OCIP/CCIP

Controlled Insurance Programs (CIPs) are a method of insuring the risks associated with a construction project of the owner, contractor, and subcontractors of every tier. While the most successful programs inevitably result from a joint effort of all project participants, there are practical considerations that should govern the owner’s choice between an Owner Controlled Insurance Program (OCIP) or Contractor Controlled Insurance Program (CCIP).
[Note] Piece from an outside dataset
Simulation summary

Calculations on an O atom (neighbours Ga at 1.88 Å (which has 4 O), Ga at 1.92 Å (5 O), In at 2.11 Å (4 O); 3.41 Å from the defect) at an O vacancy (charge 0; the missing O was bonded to 2 In and 2 Zn; nearest metals In at 1.8 Å, In at 2.2 Å, Zn at 2.5 Å and Zn at 2.6 Å) in low-density a-InGaZnO₄ (ρ = 5.24 g/cm³) with LAK on r2SCAN geometries (remark: such values missed their lab check; a learned potential made the glass) yield a quadrupole coupling C_Q of ¹⁷O of 3.05 MHz and a field-gradient asymmetry η of 0.73. With LAK on r2SCAN geometries, we obtain for an O atom (bonded to 2 Ga and 1 Zn at 1.84 to 1.97 Å) in a-InGaZnO (In:Ga:Zn = 2:2:1) (pristine, quenched model 2) (remark: such values missed their lab check; a learned potential made the glass) a quadrupole coupling C_Q of ¹⁷O of 5.23 MHz. Calculations on an O atom (bonded to 4 Zn; 3.62 Å from the defect) at an O vacancy (charge +2; the missing O was bonded to 1 Ga and 3 Zn; nearest metals Zn at 1.9 Å, Zn at 2.4 Å, Ga at 2.8 Å, Zn at 3.0 Å and Zn at 3.1 Å) in a-InGaZnO (In:Ga:Zn = 1:3:6) with DFT-r2SCAN (remark: such values missed their lab check; a learned potential made the glass) yield a quadrupole coupling C_Q of ¹⁷O of 2.24 MHz and a field-gradient asymmetry η of 0.78. With HSE06 on r2SCAN geometries, we obtain for an O atom (bonded to 2 In and 2 Ga at 1.92 to 2.36 Å) in amorphous In-Ga-Zn oxide (In:Ga:Zn = 2:3:1) (defect-free, quenched sample 1) (remark: such values missed their lab check; a learned potential made the glass) a quadrupole coupling C_Q of ¹⁷O of 2.55 MHz.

The following side-by-side comparison will help.

Program Design

OCIP

  • OCIPs go out to Market – Multiple Carriers to consider
  • Owner sponsors the Program – First Named Insured controls who is enrolled in the program
  • Owner/Broker negotiates coverage terms and limits
  • Owner hires Broker to Market/Administer the program
  • Owner/Broker coordinates risk transfer between all OCIP documents

CCIP

  • Most likely a pre-established Rolling Program – Carrier already selected
  • Contractor sponsors the program – First Named Insured controls who is enrolled in the program
  • Contractor negotiates coverage terms and limits
  • Contractor responsible for all administration
  • Contractor responsible for consistent contractual risk transfer between all documents

Financial

OCIP

  • Owner manages losses within the deductible up to an aggregate loss value
  • Owner Retains savings within the project loss fund
  • Large deductible program – Generally pass on some portion of deductible to the contractor
  • Actual savings/losses are not known until all claims are settled – this can be up to 10 years after project close
  • Upfront payment or collateral may be required for program max loss fund

CCIP

  • Contractor retains financial risk on the project
  • Smaller to No Deductible – Pass down to trades
  • Owner can close books at the end of the project
  • Premium includes all costs (fixed and variable)
  • Owner has no risk on claims

Administration

OCIP

  • Owner / Broker decides on coverage, insurers, retentions, deductibles
  • Owner / Broker develops all insurance and contractual documentation
  • Owner hires Administrator – Generally through the Broker
  • Administrator works directly with the Contractors

CCIP

  • Contractor responsibility
  • Documentation already developed (CCIP Manual, Subcontracts, etc.)
  • Coordinated team in place (Contractor, Broker, Carrier, administrator)
  • Risk of program success lies with Contractor and Carriers

Claims Management

OCIP

  • Claims handled by a combination of Owner’s Broker and Carrier
  • Owner is directly involved in claims process
  • OCIP responsible for defense counsel qualification and selection
  • OCIP responsibilities may extend up to 5 or 10 years after project ends

CCIP

  • Generally contractor will have an In-house claims team working with carrier
  • Owner has no risk on claims
  • Pre-qualified counsel specializing in construction litigation
  • Most contractors have comprehensive Return-to-Work programs and Crisis Management protocols
  • Contractor responsible for 5 to 10 year tail period – Owner can close their books.